That didn’t happen until November when the months supply of homes for sale increased sharply from 2.8 to 3.3 (although, probably half of that was a normal seasonal increase).

Now, 3.3 months supply is still very tight but if that trend continued for a few more months, we’d be back to 4 months supply which is in the range of normal supply and Phoenix home price increases would slow down to “normal” too, whatever that is.

We don’t have the sales numbers for December yet so we can’t calculate the months supply for December but the inventory of homes for sale in mid-December is up 2% compared to mid-November so it’s almost certain the months supply will increase in December, too.

Phoenix 2019 Forecast

The big question is what happens in 2019 to Phoenix home prices.

“Do prices continue to increase in 2019?” I think so.

“Will prices be increasing 12 months from now?” That’s where it gets iffy. If we go into a recession by next December, prices would likely stop increasing.

My working theory is that metro Phoenix home prices will go sideways after the next recession starts but prices would fall in some areas and for homes that are harder to sell (for example; small galley kitchen, poor condition, backs to a busy road, etc.).

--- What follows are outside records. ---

Estimates, from a fitted model

Table. ML-estimated formation enthalpy [eV per atom].
orthorhombic TlBrO4 (Pnma, orthorhombic) is -0.24
Mg2Ta2O7 is -3.09
Mg7Fe3 is 0.05
CeBr4O12 is -0.52
HgTe0.79S0.21 is -0.17
YS2 is -2.00
Zn3O4 is -1.50
Ce3Sn4Pd2 is -0.88
RbCd4I6Cl3 is -1.02
Li3InTe3 is -0.86
BrSeSm is -2.16
K2SnF6 is -2.98
PNi5 is -0.30
Al2Pd is -0.65
cubic CsCuRhF6 (Fd-3m, cubic) is -2.17
Ca3Bi is -0.68
SrCe0.9Y0.1O2.975 is -3.53
Y2S5O13 is -2.04
Ca2MgN2 is -0.94
As2C3S9 is 0.03
Ag2FeSnSe4 is -0.31
Si2Pd is -0.33
Os0.8Ru0.2 is -0.03
Sb3W2 is 0.03
Cs1.92Rb0.08NaErCl6 is -2.50
Rb2Hf7Cl18 is -1.96
PtC2 is 0.34
Rb2NaNdCl6 is -2.43
Ba3K3H6PN4 is -0.63
HfAl1.1Au1.9 is -0.63
Er3Rb3P4 is -1.09
BiPd2 is -0.30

Usually, home sales have to be down for a couple of years before the metro median sale price starts to fall.

Next Recession?

It’s true that Phoenix home prices didn’t fall during the DotCom recession but now real, inflation-adjusted home prices are 40% higher than they were then. So I think home prices are more sensitive to a recession now than they were in 2001.

A lot of people are comparing this small autumn slowdown to 2013. The talking point is that after slowing down from mid-2013 through 2014, Phoenix home prices started to increase strongly again.

My response is that real, inflation-adjusted home prices are 30% higher now than at the end of 2013 so I think Phoenix home prices are more sensitive to a recession or any bad news now.

If real Phoenix home prices were at 2013 (or 2001) levels, I don’t think there would be much downside potential.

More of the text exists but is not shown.